ACTION ITEM: According to the Honda text below, which vehicle was the first to use FRP?

:: EXERCISE TEXT

Declaring Entry in the Isle of Man TT Races / 1954
In January 1954, HONDA’s Juno K-Type made its debut. This was the most advanced scooter so far, making the most of many innovations in its mechanism. At that time the scooter industry was dominated by Fuji Heavy Industries with its Rabbit and Shin Mitsubishi Heavy Industries with its Silver Pigeon, which had a major market separate from motorcycles and auxiliary engines for bicycles.
The Juno K-Type turned out to be a failure due to its excessive innovation, but it resulted in research on a new material-plastic-that brought a large pay-off later with the Super Cub."
Into that market, a fully prepared Honda placed its Juno K-Type. This product was packed with new features not seen in the scooters offered by the rival manufacturers it was going up against. It had the world’s first self-starter on a two-wheeled vehicle and a large, all-weather windscreen which was further equipped with turn-signal lights, another first. It was practically the scooter version of an automobile. An especially original feature was its FRP body panels. FRP is a plastic reinforced with polyester and glass fiber, and at that time it was a brand-new material. The first vehicle to use it had been the 1953 Chevrolet Corvette, of which only about three hundred were produced, and mass-production techniques using this material were still under development, even in the United States.
One member of the team in charge of the FRP body panels was Shozo Tsuchida (now Vice President of TS Tech Co., Ltd.), who had just joined the company a year before. Tsuchida, who had majored in chemistry in college, had suddenly been singled out:
"Of course, it was Mr. Honda who decided to use such a new material. He had had his eye on plastics for a long time. And, of course, this was a first in Japan, and the material had to be imported from the U.S. We partly made up the production engineering ourselves in the process of doing it.
"This involved one difficult job after another. When we removed the material from the mold, it was full of pinholes. It was also pitted and bumpy. When we polished it, the glass fibers would shoot out and stick in our skin. When we tried painting it, the pigments used on steel plate were useless. Mr. Honda would say, ‘Of seeing and listening and trying, the most important is trying.’ We experienced the full impact of his practical philosophy, which he had developed by the sweat of his brow in his efforts at improvement."
In July of the previous year, however, the Korean War had come to a standstill with the signing of a ceasefire accord, and the temporary rush in demand from the war was over. The boom in textiles and in mining and metals gradually turned into a slump by autumn, so that 1954 became a year of all-around recession.
However, Honda had gone public with its stock in January, and over-the-counter trading in Honda began at the Tokyo Stock Exchange. Although business everywhere was bad, the company felt that it would continue making good progress this year as well. During the period from February 1953 to February 1954, the books showed that total sales had approximately tripled from the previous fiscal year.
On January 13, 1954, a party of three Japanese staff set off from Haneda Airport in Tokyo, bound for Brazil.

::::
:: MATERIAL SUPPLIED

Calculated properties

As1 I1 Mg2 in R3m, #160, at 2 GPa
functional: HSE06@PBE
calculated electronic band gap: 1.60 eV

Ce1 Ni4 Si1 in Cmmm, #65
functional: DFT (PBE)
formation enthalpy: -0.58 eV atom⁻¹

O6 Sr2 Ti1 Zr1 in Fm-3m, #225, -2% biaxial strain in the (111) plane
functional: r2SCAN meta-GGA
volume: 12.8 Å³ per atom

As1 P1 Se3 in C2/m, #12
functional: PBE+D3(BJ)
softest optical mode frequency at q = 0 (negative if unstable): 57.06 cm⁻¹

Ga1 Pb1 V6 in Pm-3, #200
functional: DFT (PBEsol)
formation enthalpy: 0.02 eV atom⁻¹

Ge2SnTiO6 in P4/mmm
functional: DFT (PBE)
remark: doubtful
reciprocal of the direction-averaged inverse hole effective mass: 1.531 m_e

Zr6Mn7Ga8Sn8 in I4/mmm
functional: DFT (PBE)
net spin moment: 0.10 μB per atom

Bi1 Br1 In2 in Imm2, #44, +1.5% biaxial strain in the (001) plane
functional: DFT (PBEsol)
volume: 30.5 Å³ per atom

Bi1 Ti3 in P63/mmc, #194
functional: DFT (PBEsol)
remark: doubtful: differences from other cells or methods may come from unequal k-meshes, smearings or other settings
softest optical mode frequency at q = 0 (negative if unstable): 36.00 cm⁻¹

HgZnS2 in P3m1, at 3 GPa
functional: DFT (PBEsol)
softest optical mode frequency at q = 0 (negative if unstable): 29.51 cm⁻¹

O3 Pb1 Ti1 in R3m, #160, -1% uniaxial strain along [0001]
functional: DFT (PBE)
volume: 12.8 Å³ per atom
experiment: unstrained O3 Pb1 Ti1 (P4mm): volume = 12.68 Å³/atom (298 K, diffraction)

Mo2 Nb1 S8 W1 in Pmm2, #25, -2% uniaxial strain along [010]
functional: rev-vdW-DF2
volume: 17.8 Å³ per atom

Compound & Space group & measured & Method & Average volume per atom [Å3/atom] \\
\hline
La$_2$B$_3$N$_3$ & Imm2 & - & DFT (r2SCAN) & 13.1 \\
Sr2(CO3)F2 & Cm & - & DFT (r2SCAN) & 14.5 \\
filled skutterudite CaFe$_4$Sb$_{12}$ & - & - & DFT (r2SCAN) & 22.9 \\
MgGeTe2 & R-3m & - & r²SCAN+rVV10 & 26.5 \\
YRhP & P6$_3$/mmc & - & DFT (r2SCAN) & 18.6 \\
YPdGa$_2$ & Cmcm & - & DFT (r2SCAN) & 18.3 \\
SnI$_2$ & P-3m1 & - & r²SCAN+rVV10 & 40.6 \\
BiAuTe & Pca2$_1$ & - & DFT (r2SCAN) & 30.3 \\
cubic Na$_3$PS$_4$ & - & Na3PS4 (P-421c): volume 21.44 Å³/atom (300 K, diffraction) & DFT (r2SCAN) & 21.2 \\
BeSnF$_4$ & C2/c & - & r²SCAN+rVV10 & 13.4 \\
WMoBC & Cmcm & - & DFT (r2SCAN) & 10.3 \\
Y$_2$ThIrBr$_3$ & P2$_1$/m & - & DFT-PBEsol & 30.2 \\
CaOsB & P4/nmm & - & DFT (r2SCAN) & 21.7 \\
NaNb$_2$S$_4$ & P2/m & - & r²SCAN+rVV10 & 20.1 \\
Cs$_2$Sn$_2$Ge$_2$O$_7$ & P-3m1 & - & DFT (r2SCAN) & 19.5 \\
GeSbS$_2$I & P2$_1$/m & - & r²SCAN+rVV10 & 27.1 \\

We ran LAK on orthorhombic SrMgSi (Pnma) and found that its atomic volume is 25.3 A^3/atom. When rhombohedral Mg₄ZnS₅ (R3m) is calculated with GW (G₀W₀@r2SCAN), the calculated band-gap energy is 4.47 eV. When hexagonal Ti₃V₂Si₃ (P6₃/mcm) is calculated with r2SCAN, the magnetization M is 0.00 Bohr magnetons per atom. When monoclinic ferrous oxide (FeO) (C2/c) (bands: r2scan) is calculated with constrained RPA (on r2SCAN's bands without spin), the partially screened Coulomb interaction U of the frontier d bands (cRPA) is 5.5 eV, the cRPA Hund's coupling J for the frontier d bands is 0.58 eV and the cRPA U/W ratio of the frontier d bands is 1.05. We ran r2SCAN on cubic Sr₃Ni₄In₄ (I4̄3m) and found that its atomic volume is 22.5 A^3/atom. We ran r2SCAN+rVV10 on Nd2Ti3O8Cl2 (Pbcn) and found that its bulk modulus is 99 GPa. When orthorhombic HfMoAl (Amm2) is calculated with r2SCAN, the mass per unit volume is 9.55 g/cc, the signed distance to the hull of all other phases (positive above) is 11 meV/atom, the cohesive energy (E_coh) is 5.57 eV/atom and the total density of states (TDOS) at E_F is 0.77 per eV per atom. When monoclinic LiSnF₅ (C2/c) is calculated with r2SCAN, the magnetization M is 0.00 Bohr magnetons per atom. When trigonal calcium hydrogen sulfide (Ca(SH)₂) (P3̄m1) is calculated with r2SCAN, the magnetization M is 0.00 Bohr magnetons per atom. We ran the RPA on formation and cohesion (on r2SCAN's orbitals) on orthorhombic monoammine lithium borohydride (Li(NH₃)BH₄) (P2₁2₁2₁) and found that its energy of formation from the elements within the RPA is -0.345 eV/atom and its RPA cohesive energy is 3.15 eV/atom. We ran PBEsol on rhombohedral AgTi₃Se₆ (R3̄) and found that its ΔE_f is -1.00 eV/atom. We ran r2SCAN+rVV10 on antiperovskite Ba3SnO (Pm-3m) and found that its magnetization M is 0.00 Bohr magnetons per atom. When CoNiGa2 (Fm-3m) is calculated with r2SCAN, the max. atomic moment is 1.18 Bohr magnetons, the saturation magnetization is 0.33 T, the absolute spin polarisation at the Fermi level is 23 % and the lowest energy among non-FM spin configurations, referenced to FM is 35 meV per magnetic atom. When orthorhombic TaRu₂ (Pnma) is calculated with r2SCAN, the ΔE_f is -0.32 eV/atom. When orthorhombic Cs₃NaPb₄ (Cmcm) is calculated with HSEsol, the ΔE_f is -0.31 eV/atom. Measurements on In2O3 (phase not stated) find a Young's modulus of 160.03 GPa (film, 298 K, crystallised by plasma bombardment at -800 V bias, on glass, 30 nm indentation depth, nanoindentation). When rh-indium sesquioxide is calculated with r2SCAN+rVV10, the modulus of elasticity in shear is 69 GPa and the E-modulus is 183 GPa.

::::

THE ANSWER: The 1953 Chevrolet Corvette.